* Tasks to carry out
a) List all the feelings that the source text names right after the words "I could look whatever it was in the face."
b) According to the source text, what did the narrator stop doing the two times the narrator felt depressed?

* Source text
···
I have always been unemotional. I lost count of how often someone has told me "you seem so calm." "How are you so unaffected by things?" The two times in my life when I felt depressed I actually stopped eating. I lost my desire for food.


It never occurred to me that if emotions could lead me to turn food away, they could just as easily cause me to overeat.


A strange thing happened when I decided to purposefully consume food, just for fuel. I planned what I would eat for the day and vowed not to put anything in my mouth in a reactionary way.


In the mood for a handful of popcorn? Nope, not on my plan. Pop a wedge of cheese in my mouth as I'm fixing the kid's dinner? It's a no.


Without the little food fix here, or swig of wine there, guess what started to bubble up?



A whole mess of feelings. Some wonderful, most of them awful, and the downright tedious process of allowing my emotional life to be there.


Turns out it's not always peaceful. The water is not always placid. I was just really good at shoving it all down with food. I didn't think I was an emotional eater because my feelings were never given the chance to surface. I pursued food like it was my full-time job. And for awhile, it was.


"What do I do with all this negativity now?" I asked her. "It seems like I'm carrying around a ton of emotional baggage."


Anytime a craving started knocking, food could not come to the door. Wine could not answer it. I had to just listen to it and start wondering. Where was it coming from? What was it there for? Eventually the urge would stop, the door would open, and I could look whatever it was in the face. Fear, shame, guilt, sadness, joy.


"Did it ever to occur to you that those emotions have always been there?" she said. "It's not that there are so many more of them now."


True. I had been carrying that emotional weight around the whole time. It was in my stomach, my thighs, my face. It was there, hanging on, where it could not be processed.


"Now you are becoming attune to what has been there all along," she said finally. "Would you rather be aware or stay unconscious?"


Good question. All of the sudden it was no longer about the weight loss. No longer just about the food.
···
* Dataset records
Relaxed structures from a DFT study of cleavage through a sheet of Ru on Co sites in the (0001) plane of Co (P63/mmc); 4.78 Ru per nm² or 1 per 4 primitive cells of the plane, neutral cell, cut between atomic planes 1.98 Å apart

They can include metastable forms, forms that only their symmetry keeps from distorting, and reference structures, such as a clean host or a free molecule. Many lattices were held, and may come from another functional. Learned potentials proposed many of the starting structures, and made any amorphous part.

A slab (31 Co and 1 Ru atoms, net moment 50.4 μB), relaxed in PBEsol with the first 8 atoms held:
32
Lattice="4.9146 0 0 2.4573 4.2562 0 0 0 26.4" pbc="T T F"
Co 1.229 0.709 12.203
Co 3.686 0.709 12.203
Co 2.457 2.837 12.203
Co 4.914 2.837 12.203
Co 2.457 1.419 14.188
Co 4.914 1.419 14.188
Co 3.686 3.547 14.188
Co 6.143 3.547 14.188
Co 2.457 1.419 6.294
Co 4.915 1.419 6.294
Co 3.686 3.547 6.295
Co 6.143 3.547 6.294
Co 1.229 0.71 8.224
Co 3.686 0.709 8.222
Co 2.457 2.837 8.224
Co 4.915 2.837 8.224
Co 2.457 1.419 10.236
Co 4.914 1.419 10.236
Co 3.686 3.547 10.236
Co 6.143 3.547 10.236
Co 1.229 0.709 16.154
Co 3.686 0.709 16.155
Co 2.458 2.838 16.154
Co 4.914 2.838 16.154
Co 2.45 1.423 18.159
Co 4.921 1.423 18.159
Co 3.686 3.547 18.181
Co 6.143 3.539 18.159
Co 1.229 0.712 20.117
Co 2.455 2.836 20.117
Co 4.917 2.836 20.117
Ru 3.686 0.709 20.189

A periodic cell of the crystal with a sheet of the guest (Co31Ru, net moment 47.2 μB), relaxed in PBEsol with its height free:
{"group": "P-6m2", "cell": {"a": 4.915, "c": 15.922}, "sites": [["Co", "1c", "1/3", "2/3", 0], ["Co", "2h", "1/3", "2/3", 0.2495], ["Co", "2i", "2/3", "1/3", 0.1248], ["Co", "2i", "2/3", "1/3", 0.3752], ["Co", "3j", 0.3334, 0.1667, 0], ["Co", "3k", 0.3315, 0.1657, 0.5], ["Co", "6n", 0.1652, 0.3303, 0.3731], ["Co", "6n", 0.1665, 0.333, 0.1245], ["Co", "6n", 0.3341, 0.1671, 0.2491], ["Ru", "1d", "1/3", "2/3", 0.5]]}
···
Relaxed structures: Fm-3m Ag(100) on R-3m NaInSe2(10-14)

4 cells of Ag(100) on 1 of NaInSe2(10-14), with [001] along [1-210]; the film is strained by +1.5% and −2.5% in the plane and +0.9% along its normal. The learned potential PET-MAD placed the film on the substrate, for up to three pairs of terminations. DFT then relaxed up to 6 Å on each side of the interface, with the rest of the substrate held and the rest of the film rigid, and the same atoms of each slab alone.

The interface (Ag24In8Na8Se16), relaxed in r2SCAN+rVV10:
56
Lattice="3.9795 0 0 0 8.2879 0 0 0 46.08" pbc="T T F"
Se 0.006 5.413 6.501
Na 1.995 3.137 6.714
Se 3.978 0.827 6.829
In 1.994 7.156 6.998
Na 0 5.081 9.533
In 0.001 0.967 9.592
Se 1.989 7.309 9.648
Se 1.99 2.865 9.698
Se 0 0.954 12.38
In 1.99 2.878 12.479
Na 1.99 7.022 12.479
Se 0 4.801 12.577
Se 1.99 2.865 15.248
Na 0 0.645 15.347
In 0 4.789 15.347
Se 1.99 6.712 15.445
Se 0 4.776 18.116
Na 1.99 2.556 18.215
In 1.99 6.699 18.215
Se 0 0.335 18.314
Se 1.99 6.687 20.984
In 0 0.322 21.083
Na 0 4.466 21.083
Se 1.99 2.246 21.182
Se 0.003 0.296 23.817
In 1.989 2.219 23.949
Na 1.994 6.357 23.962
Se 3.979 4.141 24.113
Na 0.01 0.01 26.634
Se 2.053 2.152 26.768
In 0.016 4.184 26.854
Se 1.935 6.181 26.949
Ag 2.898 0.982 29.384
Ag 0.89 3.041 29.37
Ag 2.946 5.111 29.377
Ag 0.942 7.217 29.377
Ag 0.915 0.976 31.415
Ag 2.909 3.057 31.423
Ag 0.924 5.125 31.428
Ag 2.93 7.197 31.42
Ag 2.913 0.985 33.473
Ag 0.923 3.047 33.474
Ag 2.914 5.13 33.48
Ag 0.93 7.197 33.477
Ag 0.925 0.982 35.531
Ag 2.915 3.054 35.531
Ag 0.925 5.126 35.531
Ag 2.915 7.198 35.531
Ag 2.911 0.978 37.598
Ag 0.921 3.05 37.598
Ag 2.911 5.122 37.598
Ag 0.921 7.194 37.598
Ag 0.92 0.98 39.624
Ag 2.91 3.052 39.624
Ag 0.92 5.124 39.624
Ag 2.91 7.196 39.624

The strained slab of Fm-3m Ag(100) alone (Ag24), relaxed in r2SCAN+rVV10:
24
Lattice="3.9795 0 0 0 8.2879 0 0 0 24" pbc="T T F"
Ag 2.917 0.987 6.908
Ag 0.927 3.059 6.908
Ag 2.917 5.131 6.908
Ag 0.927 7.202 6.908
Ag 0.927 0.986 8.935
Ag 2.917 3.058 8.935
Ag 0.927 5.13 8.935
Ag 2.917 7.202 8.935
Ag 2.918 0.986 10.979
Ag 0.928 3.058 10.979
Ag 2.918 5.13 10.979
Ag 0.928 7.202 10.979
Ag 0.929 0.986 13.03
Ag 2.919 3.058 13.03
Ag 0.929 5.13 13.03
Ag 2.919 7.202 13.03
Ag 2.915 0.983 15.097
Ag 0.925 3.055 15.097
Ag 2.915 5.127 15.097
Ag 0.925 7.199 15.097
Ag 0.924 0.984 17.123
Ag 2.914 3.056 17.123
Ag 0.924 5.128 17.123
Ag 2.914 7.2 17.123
···
* Responses in order
a) Fear, shame, guilt, sadness, joy

b) Eating.